Professional baseball players tend to be conservatives who know how to keep quiet about things that might divide their fans.

Anthony Rizzo, star of the Chicago Cubs, doesn’t care about any of that.

He’s been outspoken since the shooting at his high school alma mater in Florida but he’s come out with his strongest comments to date after the “sliming” of the survivors of the shooting.

“I think they’re losers. That’s what I think, to be honest,’’ he told reporters in the dugout before today’s game, reacting to the assault on the students that has nothing to do with the issues they’re raising. “You hear all these things and it’s like, ‘How can you even say this? Where’s your heart? Where’s your sense of sympathy?’ It’s as real as it gets. If you don’t think it’s real, go there. It’s crazy to hear that.’’

“You’ve got these extremists,’’ he said. “You’ve got the people who are going for all the gun laws and they’re going to the full extreme. Then you’ve got the other side that is defending them that is going full extreme that we’re taking away rights.
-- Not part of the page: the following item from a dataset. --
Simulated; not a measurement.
{"title": "H₂O(g) → OH* + H*, at an atom of a step's edge and the lower terrace's nearest (bare C and bare Si) on otherwise H-covered 4H-SiC(0001) with bilayer steps", "sort": "dissociative adsorption", "process": "epitaxy on 4H-SiC from the vapour, or its doping, pretreatment or contamination", "equation": "H₂O(g) → OH* + H*", "surface": "H-covered 4H-SiC(0001) with bilayer steps: the face that ends in Si, with a strip of the top bilayer, four zigzag chains wide, that runs along ⟨11-20⟩ and repeats every eight. The slab is two atomic layers thinner between the strips. The site is at the edge that ends in atoms with one dangling bond each. At the other edge, a top atom of Si is bonded to the lower terrace, and one of C bears two H. The terraces are far narrower than an off-axis wafer's, and only one of the polytype's two sorts of bilayer is on top. Each dangling bond bears H, except at the reacting site. The site is an atom of a step's edge and the lower terrace's nearest (C and Si), which are bare. What it costs to uncover a site isn't counted. In the equation, * marks a group on the surface.", "molecules": ["water"], "series": [{"series": "dissociative adsorption, as the reaction changes (crystal: 4H-SiC; face: (0001) with bilayer steps; cover of the other sites: H; at an atom of a step's edge and the lower terrace's nearest (bare C and bare Si))", "what_changes": "the reaction", "here": "H₂O(g) → OH* + H*"}, {"series": "dissociative adsorption, as the site changes (reaction: H₂O(g) → OH* + H*; crystal: 4H-SiC; face: (0001) with bilayer steps; cover of the other sites: H)", "what_changes": "the site", "here": "at an atom of a step's edge and the lower terrace's nearest (bare C and bare Si)"}, {"series": "dissociative adsorption, as the face changes (reaction: H₂O(g) → OH* + H*; crystal: 4H-SiC; cover of the other sites: H; site: an atom of a step's edge and the lower terrace's nearest)", "what_changes": "the face", "here": "(0001) with bilayer steps, at an atom of a step's edge and the lower terrace's nearest (bare C and bare Si)"}], "method": {"slab": "The slab has 6 atomic layers, and was built at the bulk's r²SCAN+rVV10 lattice constants. Its lowest two layers are held, as is the underside's ending of H. The top's reconstruction and cover were chosen, and weren't tested against others. For this record DFT relaxed all but the 96 held atoms of the slab's 222 (Si₈₀C₈₀H₆₂), in a periodic cell of 12.30 by 21.30 Å at 90° (2.62 nm²) that is 22.5 Å high.", "dft": "Plane-wave PAW DFT in our DFT code, with a cutoff of 540 eV (around which the plane waves fade out), the single k-point (0.25, 0.25), Gaussian smearing of 0.02 eV and a dipole correction. Each gas is one molecule in a box, at the same cutoff. Structures were converged on r²SCAN+rVV10's own forces, to 0.03 eV/Å unless a doubt says otherwise, by our optimiser, in which a learned potential only chooses the next point. Each energy is then a single point with a search for lower electronic states, magnetic ones included. The values in HSE06-D3(BJ), rev-vdW-DF2 and RPBE are such single points on r²SCAN+rVV10's structures, and not those methods' own minima or saddles. RPBE has no dispersion term, so can put a state that dispersion binds, as it does a large adsorbed molecule, far too high. The values on a finer k-mesh are single points on the same structures. VASP 6.6.1 repeated r²SCAN+rVV10's single points, with its own PAW datasets and a cutoff of 600 eV.", "search": "Paths were searched with the potential PET-MAD (PET-MAD-S 1.6, learned from r²SCAN without spin), with D3(BJ) added. From 2 choices of reacting atoms it relaxed 240 poses with the bonds half made, tried to climb from 16 of them to saddles, and drove the bonds from 30 other starts, and found 17 paths, repeats included. The choices were of these sorts: OH goes to the C atom and H to the Si atom; OH goes to the Si atom and H to the C atom. DFT puts this surface lowest with opposed spins on its two bare atoms, but the potential knows no spin and searched on the closed shell's structure, so a radical's route could have been missed. One of the lowest paths was then tried in DFT. A lower path, or another reaction altogether, may exist. Any barrier between the gas and the path's start wasn't searched for in DFT.", "zero_point_terms": "They are harmonic, from the vibrations of 13 atoms at and around the reacting bonds, with all the others held."}, "known_errors": ["This sort of step missed our check against measurements. Against 5 measured activation energies of hydrides' and HCl's sticking on Si(001) and Ge(001), with zero-point terms added and the lowest of our mechanisms for each, r²SCAN+rVV10 was off by 0.35 eV on average (132% of their mean size), and too low in each. On the same structures the error was 0.32 eV (121%) in HSE06-D3(BJ), 0.25 eV (94%) in rev-vdW-DF2, 0.24 eV (88%) in RPBE. Of 4 differences over 0.3 eV between those cases, r²SCAN+rVV10 had the right sign in 4, and was off by 0.14 eV (30%) on average. An apparent activation energy of sticking is only a rough measure of the saddle's energy from the gas.", "In 94 random steps of this kind, a second search with two to four times the tries found a path more than 0.1 eV lower, or one with no barrier, in 6, where barriers averaged 1.0 eV. Six slower ones hadn't ended, and neither search can find a mechanism that wasn't among its routes.", "On our structures, mostly of non-metals, VASP's single points repeated 133 of r²SCAN+rVV10's barriers to 0.008 eV on average (1% of their mean size), and 159 reaction energies to 0.012 eV (1%). A finer k-mesh moved such values by under 0.01 eV on average (under 1%), and by 0.17 eV at most.", "Energies are electronic ones, extrapolated to no smearing, with no zero-point, thermal or entropy terms and no spin–orbit coupling. They hold for this slab and coverage, and the slab's size wasn't varied for this case."], "reacting_bonds": {"site_and_mechanism": "OH goes to the Si atom and H to the C atom", "bonds_to_form": ["O223–Si50", "H224–C30"], "bonds_to_break": ["O223–H224"]}, "outcome": "No barrier was found along this path. DFT followed it downhill to the reacted state. It starts 0.15 eV below the reactants apart, with the gas's nearest atom 2.7 Å from one of the surface's.", "values": [{"quantity": "barrier from the path's start to its end", "definition": "No saddle was found, in r²SCAN+rVV10. The other methods didn't test that.", "eV": {"r²SCAN+rVV10": 0.0}}, {"quantity": "reaction energy", "definition": "The energy of the path's end less that of the reactants apart. It's negative where the step releases energy. The product is the minimum in which this path ends, and may not be the lowest.", "eV": {"r²SCAN+rVV10": -4.67, "HSE06-D3(BJ)": -4.77, "rev-vdW-DF2": -4.52, "RPBE": -3.93, "r²SCAN+rVV10 on a finer k-mesh": -4.67, "r²SCAN+rVV10 in VASP": -4.67}, "agreement": "The slab's 3 methods with dispersion agree on the sign, and span 0.25 eV, or 5% of r²SCAN+rVV10's value. RPBE, without dispersion, has the same sign as r²SCAN+rVV10.", "zero_point_term_to_add_eV": {"r²SCAN+rVV10": 0.13}}], "states": {"about": "All of these are r²SCAN+rVV10's, unless a key names another method. An atom's number is its place in the cell, and a bonded neighbour is any atom within about 1.3 times the sum of the covalent radii, which at a saddle can be a mere contact. Energies count from the surface before the step, with any arriving gas far away. Stiff vibrations are the harmonic ones above 1300 cm⁻¹, of the atoms around the reacting bonds alone. Bader's charges are left out where their basins were doubtful, and on a slab with covalent bonds between like atoms, where their signs can mislead. Löwdin's are on another scale, and are too positive by the electrons that their orbitals miss, as their mean shows. Atoms' moments are Hirshfeld's. A slab's gap and edges are those of the whole thin slab at its k-points, surface states and underside included, so they aren't the material's own. Those points omit Γ, so they can overstate even the slab's gap, and serve only to compare states. Where a molecule has no bound empty level, its LUMO is a state of its box. The dipole is the whole cell's, and is positive where its positive end is on top.", "in_order": [{"state": "the surface before the step", "is": "a minimum", "stiff_vibrations_per_cm": [2176, 2184], "bonded_neighbours_Å": {"C30": "Si46 1.84, Si14 1.84, Si15 1.85", "Si50": "C82 1.88, C86 1.88, C85 1.88"}, "loewdin_charges_e": {"C30": -0.8, "Si50": 0.83, "mean of all atoms": 0.04}, "moments_muB": {"cell": 0.0, "C30": 0.57, "Si50": -0.55}, "gap_eV": {"r²SCAN+rVV10": 1.09, "HSE06-D3(BJ)": 1.58}, "band_edges_from_the_vacuum_eV": {"r²SCAN+rVV10": {"highest_filled": -5.36, "lowest_empty": -4.27}, "HSE06-D3(BJ)": {"highest_filled": -5.56, "lowest_empty": -3.98}}, "dipole_e_Å": -2.43}, {"state": "the arriving gas", "is": "a molecule of H₂O", "lengths_Å": {"O223–H224": 0.96}, "stiff_vibrations_per_cm": [1642, 3812, 3915], "bonded_neighbours_Å": {"O223": "H224 0.96, H225 0.96", "H224": "O223 0.96"}, "loewdin_charges_e": {"O223": -0.73, "H224": 0.43, "mean of all atoms": 0.04}, "homo_lumo_gap_eV": {"r²SCAN+rVV10": 7.22, "HSE06-D3(BJ)": 7.97}}, {"state": "the path's start", "is": "no minimum, but the point from which DFT's free relaxation began, as the potential's search placed it", "energy_eV": -0.15, "lengths_Å": {"O223–Si50": 4.33, "H224–C30": 3.09, "O223–H224": 0.96}}, {"state": "the path's end", "is": "a minimum", "energy_eV": -4.67, "lengths_Å": {"O223–Si50": 1.66, "H224–C30": 1.1, "O223–H224": 2.43}, "stiff_vibrations_per_cm": [2170, 2178, 3029, 3828], "bonded_neighbours_Å": {"C30": "H224 1.10, Si15 1.87, Si14 1.87, Si46 1.88", "Si50": "O223 1.66, C82 1.87, C85 1.87, C86 1.88", "O223": "H225 0.96, Si50 1.66", "H224": "C30 1.10"}, "loewdin_charges_e": {"C30": -0.95, "Si50": 1.33, "O223": -0.75, "H224": 0.22, "mean of all atoms": 0.04}, "gap_eV": {"r²SCAN+rVV10": 3.38, "HSE06-D3(BJ)": 4.0}, "dipole_e_Å": -2.35}]}, "structures": {"about": "Positions in Å of the reacting groups and the atoms that hold them, with the vacuum along +z. The minima and saddles are r²SCAN+rVV10's.", "the path's start": "Si14 3.06 8.79 12.76; Si15 6.15 8.79 12.75; C30 4.61 9.53 12.06; Si46 4.61 9.76 10.24; Si50 3.08 12.41 10.19; C82 3.07 10.63 9.60; C85 1.54 13.32 9.61; C86 4.62 13.32 9.60; O223 3.50 11.89 14.47; H224 4.15 11.20 14.62; H225 3.65 12.52 15.19", "the path's end": "Si14 3.07 8.77 12.75; Si15 6.15 8.77 12.75; C30 4.62 9.63 12.12; Si46 4.61 9.74 10.25; Si50 3.07 12.43 10.20; C82 3.08 10.65 9.62; C85 1.54 13.32 9.59; C86 4.61 13.32 9.59; O223 3.06 12.40 11.86; H224 4.60 10.65 12.53; H225 2.85 13.22 12.31"}, "run_times": ["relaxations with the learned potential PET-MAD and D3(BJ) (222 atoms): 46 s on 8 vCPUs (AMD EPYC).", "r²SCAN+rVV10 relaxation in our DFT code, with the learned potential PET-MAD choosing the steps, 6 runs (222 to 225 atoms): 60 to 1,458 s each on 16 vCPUs (AMD EPYC, Intel Xeon).", "r²SCAN+rVV10 single point in our DFT code, with a search for lower electronic states, 8 runs (222 to 225 atoms): 210 to 886 s each on 16 vCPUs (AMD EPYC, Intel Xeon, Intel Xeon 6975P-C).", "search for the step's paths with the learned potential PET-MAD and D3(BJ), 2 runs (225 atoms): 6,349 to 7,077 s each on 16 vCPUs (AMD EPYC).", "r²SCAN+rVV10 relaxation of a molecule in our DFT code, with the learned potential PET-MAD choosing the steps (3 atoms): 17 s on 8 vCPUs (AMD EPYC).", "r²SCAN+rVV10 single point of a molecule in our DFT code, with a search for lower electronic states, 2 runs (3 atoms): 13 to 17 s each on 8 vCPUs (AMD EPYC).", "r²SCAN+rVV10 search for saddles and their ends in our DFT code, with the learned potential PET-MAD choosing the steps, 2 runs (225 atoms): 1,132 to 9,265 s each on 16 vCPUs (AMD EPYC).", "search for the lowest product with the learned potential PET-MAD and D3(BJ) (225 atoms): 539 s on 16 vCPUs (Intel Xeon).", "rev-vdW-DF2 single point of a molecule in our DFT code, with a search for lower electronic states (3 atoms): 9 s on 8 vCPUs (AMD EPYC).", "RPBE single point of a molecule in our DFT code, with a search for lower electronic states (3 atoms): 5 s on 8 vCPUs (AMD EPYC).", "HSE06-D3(BJ) single point of a molecule in our DFT code, with a search for lower electronic states (3 atoms): 10 s on 8 vCPUs (AMD EPYC).", "rev-vdW-DF2 single point in our DFT code, with a search for lower electronic states, 3 runs (222 to 225 atoms): 123 to 285 s each on 16 vCPUs (AMD EPYC, Intel Xeon).", "RPBE single point in our DFT code, with a search for lower electronic states, 3 runs (222 to 225 atoms): 124 to 179 s each on 16 vCPUs (AMD EPYC, Intel Xeon 6975P-C).", "HSE06-D3(BJ) single point in our DFT code, with a search for lower electronic states, 2 runs (222 to 225 atoms): 23 to 24 s each on one H200.", "r²SCAN+rVV10 single point in our DFT code, with a search for lower electronic states (222 atoms): 376 s on 60 vCPUs (AMD EPYC).", "r²SCAN+rVV10 single point in our DFT code, with a search for lower electronic states, 2 runs (225 atoms): 354 to 518 s each on 32 vCPUs (AMD EPYC, Intel Xeon).", "r²SCAN+rVV10 force constants by finite differences in our DFT code, 3 runs (222 to 225 atoms): 2,178 to 4,053 s each on 16 vCPUs (AMD EPYC, Intel Xeon 6975P-C).", "r²SCAN+rVV10 force constants by finite differences in our DFT code (3 atoms): 33 s on 8 vCPUs (AMD EPYC).", "HSE06-D3(BJ) single point in our DFT code, with a search for lower electronic states (225 atoms): 1,758 s on 16 vCPUs (Intel Xeon)."]}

“I don’t think that’s the message. I think the message is somewhere in the middle that everyone can agree on. For them to get bullied on Twitter by someone with strong fingers, I think it’s pretty funny. I know for a fact that they’re not going to let anything affect them and their mission because what they’re doing is bigger than themselves. It’s for a lot of people.’’

Before the game, all the Cubs players wore Stoneman-Douglas T-shirts as they took batting practice.

Meanwhile, conservative talk show host Laura Ingraham apologized for cyberbullying David Hogg, one of the outspoken survivors. Yesterday she criticized him for not getting into four colleges with a 4.2 GPA.

Ingraham’s apology came shortly after Hogg published a list of her program’s sponsors, including Minneapolis-based SleepNumber.